SFP, fastlink and funnies with a Dell switch

A couple of weeks ago I dropped in on the UWC Student Cluster Competition team to see how they were progressing with their cluster configuration. and I discovered that they were struggling with the networking on their cluster. As a test, they’d set up two Dell rack mounted servers, connected them to a 10 Gb switch (a Dell 8100 series switch as I recall) and then connected the switch to the campus network to try and get an IP via DHCP. The switch was getting an IP, but the server weren’t. The servers are running CentOS by the way.

As a test, we set up a DHCP server on Nicole’s laptop (we tried on Eugene’s first, but I just couldn’t quite get my head around how Arch Linux does things) and watched the traffic. After some time, we saw DHCP traffic and got DHCP working, but in a mysterious way: if we restarted the networking, the interface would fail to acquire an IP. Then if we ran ifup some time later, it would acquire an IP quite fine. After I left I decided to google around a bit (having discovered the LINKDELAY setting in CentOS network scripts), and lo and behold, someone else reported exactly the same problem and suggested that fastlink be enabled.

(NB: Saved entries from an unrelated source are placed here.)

DFT results

Calculations on LaCo₂Si (space group R3̄m) with SCAN yield a density of states within about 0.2 eV of the Fermi energy of 0.742 states/eV per atom and an average Fermi velocity of 2.775 10⁵ m/s.
With rev-vdW-DF2, we obtain for PbSiCSn (space group R3m) (in the GeSiCSn lattice) a density of states within about 0.2 eV of the Fermi energy of 0.326 states/eV per atom.
With PBEsol, we obtain for TaMoNi6 (space group P-6m2) (at 2.5 GPa) a density of states within about 0.2 eV of the Fermi energy of 0.680 states/eV per atom.
With r2SCAN, we obtain for TmFe₂In (space group Fm3̄m) a density of states within about 0.2 eV of the Fermi energy of 2.409 states/eV per atom, an average Fermi velocity of 1.296 10⁵ m/s, a spin polarization near the Fermi level of -79.52 % and a maximum spin magnetic moment on a single atom of 2.985 μ_B.
Calculations on ordered NiGe₀.₅Si₀.₅ (space group Pmm2) (uniaxial strain ∥ [100]: -1%) with PBEsol yield a density of states within about 0.2 eV of the Fermi energy of 0.319 states/eV per atom and an average Fermi velocity of 5.741 10⁵ m/s.
With r2SCAN, we obtain for Zr₃CN (space group R3c) a density of states within about 0.2 eV of the Fermi energy of 0.748 states/eV per atom.
Calculations on SnAl₂ (space group P3̄m1) with PBEsol yield a density of states within about 0.2 eV of the Fermi energy of 0.486 states/eV per atom and an average Fermi velocity of 13.42 10⁵ m/s.
With PBE, we obtain for umangite (Cu₃Se₂) a density of states within about 0.2 eV of the Fermi energy of 0.841 states/eV per atom.
Calculations on CuSn (space group P4/mmm) with PBE yield a density of states within about 0.2 eV of the Fermi energy of 0.385 states/eV per atom.
Experimentally, MnPtSn (F-43m) has an ordered moment of 3.52 μB (cubic half-Heusler, for Mn, 2 K, powder neutron diffraction). With r2SCAN, we obtain for half-Heusler MnPtSn (space group F-43m) a density of states within about 0.2 eV of the Fermi energy of 0.550 states/eV per atom, an average Fermi velocity of 6.767 10⁵ m/s, a spin polarization near the Fermi level of -22.76 % and a maximum spin magnetic moment on a single atom of 4.079 μ_B.
Calculations on TiO (space group Fm-3m) with PBE yield a density of states within about 0.2 eV of the Fermi energy of 0.645 states/eV per atom.
Calculations on VNbO₄ (space group I4̄m2) (+0.5% biaxial strain parallel to (001)) with PBE yield a density of states within about 0.2 eV of the Fermi energy of 0.578 states/eV per atom, a spin polarization near the Fermi level of 90.33 % and a maximum spin magnetic moment on a single atom of 1.638 μ_B.
With r2SCAN, we obtain for NaFeAs (space group P4/nmm) (remark: doubtful) a density of states within about 0.2 eV of the Fermi energy of 0.462 states/eV per atom.
Calculations on Fe₂PtNi (space group Pmm2) with WC yield a density of states within about 0.2 eV of the Fermi energy of 0.893 states/eV per atom, an average Fermi velocity of 2.928 10⁵ m/s, a spin polarization near the Fermi level of -46.46 % and a maximum spin magnetic moment on a single atom of 2.629 μ_B.
Calculations on Sc₂Ta₂Al₃ (space group P6/mmm) (-0.5% biaxial strain parallel to (0001)) with PBEsol yield a density of states within about 0.2 eV of the Fermi energy of 0.582 states/eV per atom, a strain energy Es of 0.917 meV atom⁻¹ and an average in-plane stress (tensile positive) of -1.459 GPa.
With rSCAN, we obtain for B1 LaS (at 3 gigapascals) a density of states within about 0.2 eV of the Fermi energy of 0.449 states/eV per atom and an average Fermi velocity of 8.835 10⁵ m/s.
With r2SCAN, we obtain for NbW2VSi5 (space group Cm) a density of states within about 0.2 eV of the Fermi energy of 0.272 states/eV per atom.
With vdW-DF-cx, we obtain for MnFeNi (space group P3m1) a density of states within about 0.2 eV of the Fermi energy of 1.321 states/eV per atom and an average Fermi velocity of 2.732 10⁵ m/s.
Calculations on TiFe3O6 (space group R3) with PW91 yield a density of states within about 0.2 eV of the Fermi energy of 0.519 states/eV per atom, a spin polarization near the Fermi level of -90.55 % and a maximum spin magnetic moment on a single atom of 3.661 μ_B.
Calculations on L21 CrFe₂Al with PBEsol yield a density of states within about 0.2 eV of the Fermi energy of 1.032 states/eV per atom, an average Fermi velocity of 1.243 10⁵ m/s, a spin polarization near the Fermi level of 82.64 %, a maximum spin magnetic moment on a single atom of 0.973 μ_B, a direction-averaged Drude plasma frequency of 2.271 eV and a product of resistivity and electron mean free path, averaged over directions of 15.04 10⁻¹⁶ Ω m².
Calculations on MnIrGa₂ (space group P4/mmm) (uniaxial strain ∥ [100]: +0.5%) with PBEsol yield a density of states within about 0.2 eV of the Fermi energy of 0.390 states/eV per atom, an average Fermi velocity of 5.570 10⁵ m/s, a spin polarization near the Fermi level of -12.29 %, a maximum spin magnetic moment on a single atom of 2.396 μ_B, a strain energy Es of 0.217 meV atom⁻¹ and an axial stress under uniaxial loading (tensile positive) of 0.983 GPa.
With LAK, we obtain for PtCuAl₄ (space group Cmmm) (at 12 gigapascals) a density of states within about 0.2 eV of the Fermi energy of 0.300 states/eV per atom.
With PBE, we obtain for AuAg₃ (space group Cmmm) ([010], [100] shear strain component = +3.6%) a density of states within about 0.2 eV of the Fermi energy of 0.292 states/eV per atom, a strain energy Es of 2.413 meV atom⁻¹ and a σ_shear of 1.377 GPa.
With PBE, we obtain for TiTaNbC₃ (space group I4mm) a density of states within about 0.2 eV of the Fermi energy of 0.336 states/eV per atom.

So what is this fastlink thing? Seems that in other contexts it is called Port Fast and its a known way to solve DHCP negotiation issues. By default network switches implement the Spanning Tree Protocol (STP) on their ports in order to configure into a spanning tree (and avoid loops or unreachable ports). This involves a delay as a port becomes active, the delay that caused the DHCP query to time out and the problem we saw. If you know you have a host connected to a port, you can set Port Fast on that port, thereby avoiding the delay. Ah, well everyone has to encounter some or other funny the first time they set up a server. And by the way, for a rhythmic description of STP, consult the Algorhyme (or listen to it).